Eversource Energy heads into its May 1 Q1 results with short sellers retreating sharply and options traders taking a more cautious stance — a split signal for a utility navigating a crowded bear narrative.
The most notable positioning move is in short interest. Bears pulled back hard on April 24, with SI % of Free Float dropping to 2.16% from 2.48% the day prior — a single-session fall of nearly 13%. That reversal trimmed what had been a steady climb through March and early April, when short interest rose roughly 20% over the month. Borrow conditions offer no friction to new shorts: cost to borrow is essentially negligible at 0.38%, and utilization is just 2% against a 52-week high of 4.95%. Anyone wanting to press the bear case can do so cheaply.
Options, however, moved in the opposite direction. The put/call ratio jumped to 0.32 on April 27 — more than two standard deviations above its 20-day mean of 0.18. That is a notable spike for a stock whose PCR has hugged very low levels throughout April, suggesting a late burst of demand for downside protection ahead of the earnings release. Days to cover stand at just over four days (per FINRA data), so the options signal, not the short book, is carrying most of the hedging weight into the print.

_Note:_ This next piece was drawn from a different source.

Computed values

Within r2SCAN, cubic SnIr7 [Fm-3m, No. 225] is found to have a theoretical density of 20.46 g/cm3, a nearest-neighbor distance averaged over all atoms of 2.759 angstrom, a cell parameter a of 7.805 angstrom and a mean Sn-site bond distance (CN = 12) of 2.759 angstrom. monoclinic Mo3TaS5Te3 [Pm, No. 6] was studied in r2SCAN+D3(BJ), where its theoretical density equals 6.681 g/cm3, its nearest-neighbor distance averaged over all atoms equals 2.490 angstrom, its cell parameter a equals 5.758 angstrom, its b-axis length equals 3.295 angstrom, its lattice parameter c equals 13.27 angstrom and its conventional unit cell angle β equals 92.79 °. PtIr2NiGe4 [Pm] was studied in r2SCAN, where its theoretical density equals 12.55 g/cm3, its nearest-neighbor distance averaged over all atoms equals 2.447 angstrom, its cell parameter a equals 5.439 angstrom, its b-axis length equals 3.640 angstrom, its lattice parameter c equals 6.206 angstrom and its conventional unit cell angle β equals 90.28 °. Within r2SCAN, Cd3Hg4SSe6 [Cm] is found to have a theoretical density of 6.772 g/cm3, a nearest-neighbor distance averaged over all atoms of 2.634 angstrom, a cell parameter a of 14.37 angstrom, a b-axis length of 4.341 angstrom, a lattice parameter c of 13.00 angstrom and a conventional unit cell angle β of 95.72 °. Within r2SCAN, Mg2Al2MnS6 [C2/m] is found to have a theoretical density of 2.956 g/cm3, a nearest-neighbor distance averaged over all atoms of 2.435 angstrom, a cell parameter a of 6.132 angstrom, a b-axis length of 10.81 angstrom, a lattice parameter c of 6.281 angstrom and a conventional unit cell angle β of 109.2 °. hexagonal Zn3Nb4 [P6/mmm, No. 191] was studied in r2SCAN, where its theoretical density equals 8.384 g/cm3, its nearest-neighbor distance averaged over all atoms equals 2.597 angstrom, its cell parameter a equals 5.076 angstrom, its lattice parameter c equals 5.041 angstrom and its mean Zn-site bond distance (CN = 12) equals 2.774 angstrom. monoclinic Pb2Zr2S7Se [Cm, No. 8] (at p = 4 GPa) was studied in r2SCAN, where its theoretical density equals 5.351 g/cm3, its nearest-neighbor distance averaged over all atoms equals 2.536 angstrom and its mean Pb-site bond distance (CN = 6) equals 2.736 angstrom. cubic Na3SbO4 [P-43n, No. 218] was studied in r2SCAN, where its theoretical density equals 3.560 g/cm3, its nearest-neighbor distance averaged over all atoms equals 2.056 angstrom, its cell parameter a equals 6.194 angstrom and its mean Na-site bond distance (CN = 4) equals 2.328 angstrom. cubic Pd12Re [Im-3, No. 204] was studied in PBEsol, where its theoretical density equals 12.40 g/cm3, its nearest-neighbor distance averaged over all atoms equals 2.619 angstrom, its cell parameter a equals 7.318 angstrom and its mean Re-site bond distance (CN = 12) equals 2.619 angstrom. Within r2SCAN, tetragonal In4V2Ca [I4/mmm, No. 139] (remark: not the ground state) is found to have a theoretical density of 6.583 g/cm3, a nearest-neighbor distance averaged over all atoms of 2.930 angstrom, a cell parameter a of 7.280 angstrom, a lattice parameter c of 5.723 angstrom and a mean V-site bond distance (CN = 10) of 2.963 angstrom. orthorhombic C13H6F4O4Te [P212121, No. 19] was studied in rVV10, where its theoretical density equals 2.265 g/cm3, its nearest-neighbor distance averaged over all atoms equals 1.293 angstrom, its b-axis length equals 7.379 angstrom, its lattice parameter c equals 26.88 angstrom and its mean Te-site bond distance (CN = 2) equals 2.085 angstrom. Ru4Co5Ni [P-6m2] was studied in PBEsol, where its theoretical density equals 10.71 g/cm3, its nearest-neighbor distance averaged over all atoms equals 2.470 angstrom, its cell parameter a equals 2.604 angstrom, its lattice parameter c equals 20.01 angstrom and its mean Ru-site bond distance (CN = 12) equals 2.584 angstrom. Ba3Bi2Se7 [I4/mmm] was studied in r2SCAN, where its theoretical density equals 5.736 g/cm3, its nearest-neighbor distance averaged over all atoms equals 2.896 angstrom, its cell parameter a equals 5.442 angstrom, its lattice parameter c equals 27.03 angstrom and its mean radius of the first coordination shell around the selenium site equals 2.771 angstrom. Within r2SCAN+D3(BJ), rhombohedral PbBaCl [R-3m, No. 166] is found to have a theoretical density of 6.039 g/cm3, a nearest-neighbor distance averaged over all atoms of 3.102 angstrom, a cell parameter a of 4.949 angstrom, a lattice parameter c of 29.55 angstrom and a mean Cl-site bond distance (CN = 3) of 3.095 angstrom. LiAu2 [Fd-3m] was studied in PBEsol, where its theoretical density equals 11.83 g/cm3, its nearest-neighbor distance averaged over all atoms equals 2.865 angstrom and its cell parameter a equals 7.663 angstrom. HfFePd6 [P4/mmm] was studied in r2SCAN (remark: not the ground state), where its theoretical density equals 11.98 g/cm3, its nearest-neighbor distance averaged over all atoms equals 2.746 angstrom, its cell parameter a equals 3.936 angstrom, its lattice parameter c equals 15.62 angstrom and its mean Fe-site bond distance (CN = 12) equals 2.754 angstrom.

The debate around Eversource is well-defined. Bulls point to the stock's resilience — up about 1.7% over the past month to $68.72 — and a dividend score in the 88th percentile, reflecting the stock's income appeal for utility investors. Wells Fargo kept its Overweight rating while trimming its target to $74, and BofA maintained a Buy even after cutting to $73. The mean consensus target of $72.33 implies roughly 5% upside from current levels. Bears have the louder recent voice: Seaport Global downgraded to Neutral on April 20, and Scotiabank lowered its target to $63 while keeping an Underperform. The core concern is structural — regulatory pressure on transmission ROEs, potential refunds of approximately $880 million, offshore wind cost overruns, and the need for additional equity issuance are all on the table. JP Morgan, which holds an Underweight, raised its target to $75 in March — a sign that even the bears see limited downside at these levels.
ES has a constructive recent earnings history to lean on. The last three prints each produced a positive one-day move, ranging from roughly 1.5% to 4.5%, with five-day returns running in the same direction. Closest peers PPL, SO, and XEL are all mildly lower on the week, ranging from -0.7% to -2.4%, while Eversource has barely moved — a relative resilience that keeps the setup less pressured than its utility peers. Thursday's print is ultimately a test of whether management can offer credible clarity on the transmission ROE dispute, the Aquarion sale progress, and a capital plan that satisfies a market still wary of equity dilution.